Modern control systems are usually realized as embedded systems. This
typically leads to resource-constrained control systems due to
constraints on computing speed, memory size or communication bandwidth.
In this thesis, scheduling and control strategies as well as
event-triggered control strategies are addressed for handling the
limited computation and communication resources. All proposed strategies
are designed in a way, such that they can be realized based on output
information. Part I focuses on scheduling and control design methods for
distributing efficiently the limited computation and communication
resources. First, an integrated control and scheduling design is
proposed for controlling several plants over one share communication
network, which assumes full state measurement. By including a switched
observer the control and scheduling can be realized based on output
information. Second, a strategy for scheduling a set of PI control tasks
with limited computation resources is developed. The focus lies on the
scheduling of PI control tasks with low computational overhead. Both
presented strategies are online scheduling algorithms, where the
scheduling decision is made based on output-feedback information of the
plants. This allows a reactiveness to disturbances and reference changes
and, hence, an improved control performance compared with offline
scheduling algorithms.
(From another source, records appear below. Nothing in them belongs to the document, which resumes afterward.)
First-principles data

| compound | space group | case | functional | remark | result | measured |
|---|---|---|---|---|---|---|
| Mn6RuPd | Pm-3, cubic | - | MACE-MPA-0 (machine-learned potential) | not the ground state | V/N 12.8 A^3/atom | - |
| In2AlPAs2 | P3m1, trigonal | at 3 GPa | r2SCAN meta-GGA | - | a 4.106 angstrom; c-axis length 20.21 angstrom; density 4.924 g/cm^3; average distance from each atom to its closest neighbor 2.483 angstrom | - |
| CuSnSb2 | I-42d, tetragonal | - | r2SCAN meta-GGA | - | V/N 29.5 A^3/atom | - |
| NiGeO2 | P1, triclinic | - | r2SCAN meta-GGA | - | V/N 11.7 A^3/atom | - |
| HfCuIn | P-62m | - | r2SCAN meta-GGA | - | V/N 18.0 A^3/atom | - |
| Mg2Pd5P2 | P4/mmm, tetragonal | - | HSE06 hybrid DFT | - | V/N 15.3 A^3/atom | - |
| MoNbAs3 | C2/m, monoclinic | - | PET-OMAD-S (machine-learned potential) | without LO-TO splitting | ω_max(Γ) 286 cm-1 | - |
| SrCaMg2Ag4 | Pmm2, orthorhombic | -1.2% biaxial strain in the (010) plane | r2SCAN meta-GGA | - | a 4.696 angstrom; unit-cell parameter b 7.217 angstrom; c-axis length 5.703 angstrom; density 5.222 g/cm^3; average distance from each atom to its closest neighbor 2.893 angstrom; d_min(Ca–first shell) 3.128 angstrom | - |
| TaW3Ni2 | Cmmm, orthorhombic | - | r2SCAN meta-GGA | - | θ_D^el 342.6 K | - |
| Cs2TlAlCl6 | Fm-3m, cubic | -0.75% biaxial strain in the (111) plane | r2SCAN meta-GGA | - | calculated direct band gap 4.657 eV | - |
| C4H3N3 | Pc, monoclinic | at 1.5 GPa | r2SCAN+D3(BJ) | - | a 5.431 angstrom; unit-cell parameter b 3.478 angstrom; c-axis length 10.09 angstrom; density 1.634 g/cm^3; average distance from each atom to its closest neighbor 1.137 angstrom; d_min(C–first shell) 1.076 angstrom | C4H3N3 (Pc): a = 5.723, b = 3.696, c = 10.244 Å (158 K, on the paper's own axes) |
| Pt2Zn | P63/mmc, hexagonal | - | HSE06 hybrid DFT | - | lowest Γ-point phonon frequency excluding acoustic modes (imaginary reported as negative) -69.99 cm-1 | - |
| VW4Ge3 | I4/mcm, tetragonal | +1.5% biaxial strain in the (001) plane, other dimensions held | GGA-PBEsol | - | elastic strain energy 11.65 meV atom⁻¹; half-trace of the in-plane stress tensor (compression negative) 8.333 GPa | - |
| NiGaF5 | Immm, orthorhombic | - | r2SCAN meta-GGA | - | enthalpy of formation -2.53 eV atom⁻¹ | - |
| SrCuSF | P4/nmm, tetragonal | - | GGA-PBEsol | - | low-frequency dielectric constant 12.9 | - |
| Ba4SrCdN2Bi2 | Cmmm | - | r2SCAN meta-GGA | - | V/N 30.9 A^3/atom | - |
| Bi3SbSe2Te4 | Pm, monoclinic | - | rev-vdW-DF2 | - | V/N 32.4 A^3/atom | - |
| TaV5Rh2 | P-4m2, tetragonal | +2% biaxial strain in the (001) plane | DFT-LDA | doubtful: the average over energy may be far from the value at the Fermi level itself, and can even change the other way | DOS within ~0.2 eV of E_F 0.869 states/eV per atom | - |
| NbWMo2 | Fm-3m, cubic | - | HISS | - | calculated band gap E_g 0.00 eV | - |
| C6Cl2N2S4 | P21/c, monoclinic | at 4 GPa | r2SCAN+D4 | - | m_e* 1.00 mₑ | - |
| Pt2RhCo4Ni | P4/mmm, tetragonal | - | rVV10 | - | V/N 13.0 A^3/atom | - |
| Cs2VBr4I2 | I4/mmm, tetragonal | - | SevenNet-l3i5 (machine-learned potential) | - | K_0 7 GPa | - |
| CoPd2Pt4 | R3m, rhombohedral | - | GGA-PBEsol | - | V/N 14.3 A^3/atom | - |
| AuSbO2 | R-3m, rhombohedral | -2% biaxial strain in the (0001) plane | GGA-PBEsol | - | elastic strain energy 4.364 meV atom⁻¹; half-trace of the in-plane stress tensor (compression negative) -1.879 GPa | - |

Formula  System  Method  Remark  Direction-averaged initial slope dρ_H/dB of the ordinary Hall resistivity at 295 K (negative if electron-like) [×10⁻¹⁰ m³/C]
α-PdBi₂  crystal structure from r²SCAN, cell edges b, c, a in order of increasing length  PBEsol + Boltzmann transport with a constant relaxation time  the same calculation in r2SCAN missed its lab check on Hall coefficients for a constant mean free path  2.33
r²SCAN+rVV10 predicts that MoOF4 adsorbed on a full inhibitor layer of butanethiol (bound by BuSH → C4H9* + S* + ½ H2; 2.7 per nm²), less one molecule per cell, on bare W(110) (1.48 nm² cell) has a nearest-neighbour distance from the molecule's O to surface W of 2.06 Å, a nearest-neighbour distance from the molecule's F to surface W of 2.02 Å, a nearest-neighbour distance from the molecule's Mo to surface W of 2.72 Å, a height of the precursor Mo atom above the topmost heavy atom of the undisturbed layer of -2.2 Å and a net charge of the adsorbed molecule by Bader charge analysis of -2.23 e.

Calculated properties

GLLB-SC run on hafnium titanate in #115 (remark: doubtful) finished: hole effective mass (harmonic mean over directions) = 1.547 m_0
PBEsol run on Al4P3As in #121, under biaxial strain of -1% in the (001) plane finished: hole effective mass (harmonic mean over directions) = 0.322 m_0, E_strain = 1.667 meV per atom, direction-averaged in-plane stress σ_ip (positive for tension) = -1.246 GPa
PBEsol+U run on Pb2SrTi3O9 in #38, constrained to the Ba2SrTi3O9 lattice finished: hole effective mass (harmonic mean over directions) = 0.748 m_0
PBE run on AgNbWO6 in R3 (remark: doubtful) finished: hole effective mass (harmonic mean over directions) = 2.144 m_0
{"compound": "Cu6Si", "space_group": "R-3m, no. 166", "method": "r²SCAN", "electric field gradient (EFG) Vzz at silicon nuclei [×10²¹ V/m²]": -0.29, "EFG asymmetry parameter η at the Si site": 0.00}
{"compound": "Ba2PtZn3Ge4", "space_group": "P-4m2, no. 115", "method": "r²SCAN", "electric field gradient (EFG) Vzz at barium nuclei [×10²¹ V/m²]": 1.86, "EFG asymmetry parameter η at the Ba site": 0.89, "magnitude of the Ba quadrupole coupling constant [MHz]": 10.6, "Ba NQR frequency ν_NQR (highest line) [MHz]": 5.96}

Formula & Symmetry & System & Method & Remark & Result \\
\hline
thallium hexafluorogermanate (Tl2GeF6) & Fm-3m & (110) surface plane, 12.0 Å thick layer & WC & - & electron affinity χ 3.0 eV \\
GaTi4C2 & Cmcm & neutral Va_Ti (4-fold site), 42-site supercell & HSEsol & - & average DOS within approximately ±0.4 eV of the Fermi level 0.366 states/eV per atom \\
Pt2Hf2S3Se5 & Cm & atomically thin sheet, 1 layer thick & sX-LDA & doubtful & ionization energy 6.1 eV \\
Co5Mn & P4/mmm & - & PBEsol & doubtful & lowest Γ-point phonon frequency excluding acoustic modes (imaginary reported as negative) 126.9 cm-1 \\
Ge2Si10H3 & - & atomically thin sheet, bromine replacing the outermost hydrogen & sX-LDA & - & electron affinity χ 5.0 eV \\
Ti2PtAl3 & P63/mmc & (10-10) surface, 13.4 Å film & MACE-MPA-0 (machine-learned potential) & - & specific surface energy 1.6 J/m^2 \\
Mn2Ca3O7 & Cmc21 & - & PBEsol+DMFT & not the ground state & maximum PM-phase persistent d-shell moment 2.909 μ_B; largest instantaneous d-shell moment m_inst 3.118 μ_B \\
ordered InP0.75Sb0.25 & P1 & Al_In (site 1 of 8), 1 out of 16 & LDA & doubtful: it includes the strain energy of another functional's geometry & substitution energy E_sub -0.5 eV \\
| Formula | Space group | Theory | Incompressibility [GPa] |
|---|---|---|---|
| Sr$_2$BaBPO$_3$ | P6$_3$mc, hexagonal | MACE-MPA-0 (machine-learned potential) | 51 |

First-principles data

compound  space group  system  functional  remark  result
ordered Hf1.5Zr0.5Pt2AlBi  C2  -  HSE06  -  calculated bandgap energy 1.2 eV
Sn2AgLa8  C2/m  -  PET-MAD-S 1.6 (machine-learned potential)  doubtful: it relaxed to a cell whose proportions differ from the given one's by over 8%  formation enthalpy -0.4 eV per atom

In Part II, a novel event-triggered PI control
concept is developed for setpoint tracking problems. The focus lies on
reducing the resource utilization, especially the communication over the
feedback link, while maintaining a certain level of performance. An
event-triggered PI control strategy is proposed, where both the
event-triggering condition and the PI controller are realized
periodically, such an implementation can be easily realized in a
standard time-sliced embedded software architecture. Further, a control
synthesis is presented, which allows to design the control parameters
taking the event-triggered implementation into account. All proposed
strategies in Part I and Part II are evaluated by simulations and
experimental studies in comparison with related approaches from
literature, to demonstrate the effectiveness.